Chase retires next month as an award-winning champion of science and the environment — a sturdy hand in a St. Anthony Park neighborhood accustomed to excellence in such endeavors.
The mix of students at Murray has grown more diverse, but the school’s message to kids is clear: We’re more alike than different. And a lot of the best unifying stuff is happening outside of the classroom.

Outward bound
Among the schools whose kids feed into Murray is St. Anthony Park Elementary, and years ago, when Jon Schumacher’s children attended, there was a rite of passage: an extended field trip to Wolf Ridge Environmental Learning Center in Finland, Minn.
Murray partners with the center, too. Students take in the streams and other habitats. They tackle a ropes course encouraging teamwork, trust and risk-taking.

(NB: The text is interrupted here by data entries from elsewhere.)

pyrite palladium diselenide, at 3 GPa
functional: PET-MAD-S 1.6 (machine-learned potential)
H − H(1T): 24.53 meV atom⁻¹

HfSe2 in P63/mmc, at 2 GPa
functional: PET-OMAD-S (machine-learned potential)
remark: doubtful: it includes the strain energy of another functional's geometry
H − H(1T): 141.1 meV atom⁻¹

titanium(IV) selenide (TiSe₂) in P6₃/mmc, at 2 GPa
functional: PBE+D3(BJ)
H − H(1T): 140.0 meV atom⁻¹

Calculated properties

- P63mc BeO(10-10) on P42/mnm IrO2(101): r2SCAN+rVV10 (remark: this method missed its lab check) static permittivity of the film along the normal 6.70
- R3c LiTaO₃ (112̄0) on top of Fm3̄m Rh (110): r2SCAN+rVV10 (remark: it rests on a soft mode; this method missed its lab check) static permittivity of the film along the normal 51.3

First-principles data

With DFT (r2SCAN), we obtain for MgZnGeO4 (space group P4122) a phonon free energy at 50 K of 72 meV per atom, a phonon free energy at 100 K of 71 meV per atom, a phonon free energy at 200 K of 65 meV per atom, a phonon free energy at 298 K of 51 meV per atom, a phonon free energy at 600 K of -25 meV per atom and a phonon free energy at 1000 K of -181 meV per atom.
Calculations on La2InGe2 (space group No. 127) with DFT (r2SCAN) yield a phonon free energy at 50 K of 19 meV per atom, a phonon free energy at 100 K of 12 meV per atom, a phonon free energy at 200 K of -15 meV per atom, a phonon free energy at 298 K of -55 meV per atom, a phonon free energy at 600 K of -221 meV per atom and a phonon free energy at 1000 K of -500 meV per atom.
With DFT (r2SCAN), we obtain for Cu2HgGeSeS3 (space group Cm) a phonon free energy at 50 K of 32 meV per atom, a phonon free energy at 100 K of 27 meV per atom, a phonon free energy at 200 K of 5 meV per atom, a phonon free energy at 298 K of -26 meV per atom, a phonon free energy at 600 K of -166 meV per atom and a phonon free energy at 1000 K of -411 meV per atom.
With DFT (r2SCAN), we obtain for Ca2PtRhO6 (space group No. 12) a phonon free energy at 50 K of 67 meV per atom, a phonon free energy at 100 K of 66 meV per atom, a phonon free energy at 200 K of 59 meV per atom, a phonon free energy at 298 K of 45 meV per atom, a phonon free energy at 600 K of -36 meV per atom and a phonon free energy at 1000 K of -198 meV per atom.
With r2SCAN+U+rVV10, we obtain for K2Co(CO3)2·4H2O (space group P21/c) a phonon free energy at 50 K of 166 meV per atom, a phonon free energy at 100 K of 164 meV per atom, a phonon free energy at 200 K of 157 meV per atom, a phonon free energy at 298 K of 144 meV per atom, a phonon free energy at 600 K of 78 meV per atom and a phonon free energy at 1000 K of -50 meV per atom.
With DFT (r2SCAN), we obtain for half-Heusler HoNiBi a phonon free energy at 50 K of 22 meV per atom, a phonon free energy at 100 K of 17 meV per atom, a phonon free energy at 200 K of -8 meV per atom, a phonon free energy at 298 K of -44 meV per atom, a phonon free energy at 600 K of -198 meV per atom and a phonon free energy at 1000 K of -463 meV per atom.
With DFT (r2SCAN), we obtain for scheelite LaNbO4 a phonon free energy at 50 K of 63 meV per atom, a phonon free energy at 100 K of 61 meV per atom, a phonon free energy at 200 K of 49 meV per atom, a phonon free energy at 298 K of 30 meV per atom, a phonon free energy at 600 K of -65 meV per atom and a phonon free energy at 1000 K of -246 meV per atom.
Calculations on Rb2(N3)I (space group P4/mbm) with r2SCAN+rVV10 yield a phonon free energy at 50 K of 62 meV per atom, a phonon free energy at 100 K of 56 meV per atom, a phonon free energy at 200 K of 32 meV per atom, a phonon free energy at 298 K of -2 meV per atom, a phonon free energy at 600 K of -144 meV per atom and a phonon free energy at 1000 K of -386 meV per atom.
Calculations on defect chalcopyrite CdAl2S4 with DFT (r2SCAN) yield a phonon free energy at 50 K of 47 meV per atom, a phonon free energy at 100 K of 44 meV per atom, a phonon free energy at 200 K of 30 meV per atom, a phonon free energy at 298 K of 7 meV per atom, a phonon free energy at 600 K of -105 meV per atom and a phonon free energy at 1000 K of -310 meV per atom.
With DFT (r2SCAN), we obtain for Ga2Al2GeO8 (space group No. 12) a phonon free energy at 50 K of 83 meV per atom, a phonon free energy at 100 K of 82 meV per atom, a phonon free energy at 200 K of 77 meV per atom, a phonon free energy at 298 K of 65 meV per atom, a phonon free energy at 600 K of -3 meV per atom and a phonon free energy at 1000 K of -147 meV per atom.
Calculations on NaEuAsS4 (space group Ama2) with DFT (r2SCAN) yield a phonon free energy at 50 K of 34 meV per atom, a phonon free energy at 100 K of 29 meV per atom, a phonon free energy at 200 K of 9 meV per atom, a phonon free energy at 298 K of -21 meV per atom, a phonon free energy at 600 K of -157 meV per atom and a phonon free energy at 1000 K of -395 meV per atom.
With r2SCAN+rVV10, we obtain for α-Nb3Br8 a phonon free energy at 50 K of 28 meV per atom, a phonon free energy at 100 K of 24 meV per atom, a phonon free energy at 200 K of 3 meV per atom, a phonon free energy at 298 K of -29 meV per atom, a phonon free energy at 600 K of -170 meV per atom and a phonon free energy at 1000 K of -416 meV per atom.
{"compound": "AgIn2AsTe2", "space_group": "Cc, #9", "method": "r2SCAN+rVV10", "theoretical band gap [eV]": 0.27}
{"compound": "BaCu2O2", "space_group": "I4_1/amd, #141", "method": "DD-RSH-CAM with spin-orbit coupling", "theoretical band gap [eV]": 3.52}
{"compound": "La3Sc5O12", "space_group": "Ia-3d", "method": "HSE06 hybrid DFT", "theoretical band gap [eV]": 5.23}
{"compound": "Ag3TaSe4", "space_group": "P-43m", "method": "DD-r2SCANH with spin-orbit coupling", "theoretical band gap [eV]": 2.96}
{"compound": "PrGaTe2", "space_group": "Pmc2_1, #26", "method": "HSE06 hybrid DFT", "remark": "4f levels left out", "theoretical band gap [eV]": 0.00}
{"compound": "LaZn3As3", "space_group": "Pnma, #62", "method": "HSE06 hybrid DFT", "theoretical band gap [eV]": 0.44}
{"compound": "Ca5Se4S", "space_group": "I-4m2, #119", "method": "HSEsol", "theoretical band gap [eV]": 3.37}
{"compound": "BiScSe3", "space_group": "Pnma, #62", "method": "DD-r2SCANH with spin-orbit coupling", "theoretical band gap [eV]": 1.41}
{"compound": "Hg2ZnS3", "space_group": "Cmc2_1, #36", "method": "evGW0", "theoretical band gap [eV]": 1.43}
{"compound": "Zr4MoC4", "space_group": "I4/m, #87", "method": "r2SCAN meta-GGA", "theoretical band gap [eV]": 0.00}
{"compound": "chalcopyrite zinc silicon phosphide", "space_group": "I-42d, #122", "method": "DD-RSH-CAM with spin-orbit coupling", "theoretical band gap [eV]": 2.02, "observed": "band gap = 2.14 eV (124 K, pseudodirect or indirect, weak, E perpendicular to c, possibly defect-related, absorption)"}
{"compound": "AgCdGaTe3", "space_group": "Cc, #9", "method": "TASK", "theoretical band gap [eV]": 1.11}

Schumacher is a former executive director of the St. Anthony Park Community Foundation who served four years as a St. Paul school board member, including two as its chairman. For years, he accompanied the Murray students to Wolf Ridge.
Many kids, he said, came from outside St. Anthony Park, and together they’d ride five hours from the city deep into nature. Eyes were wide open and adrenaline pumping, Schumacher said, and there in the center of it was soft-spoken Chase, firmly in control.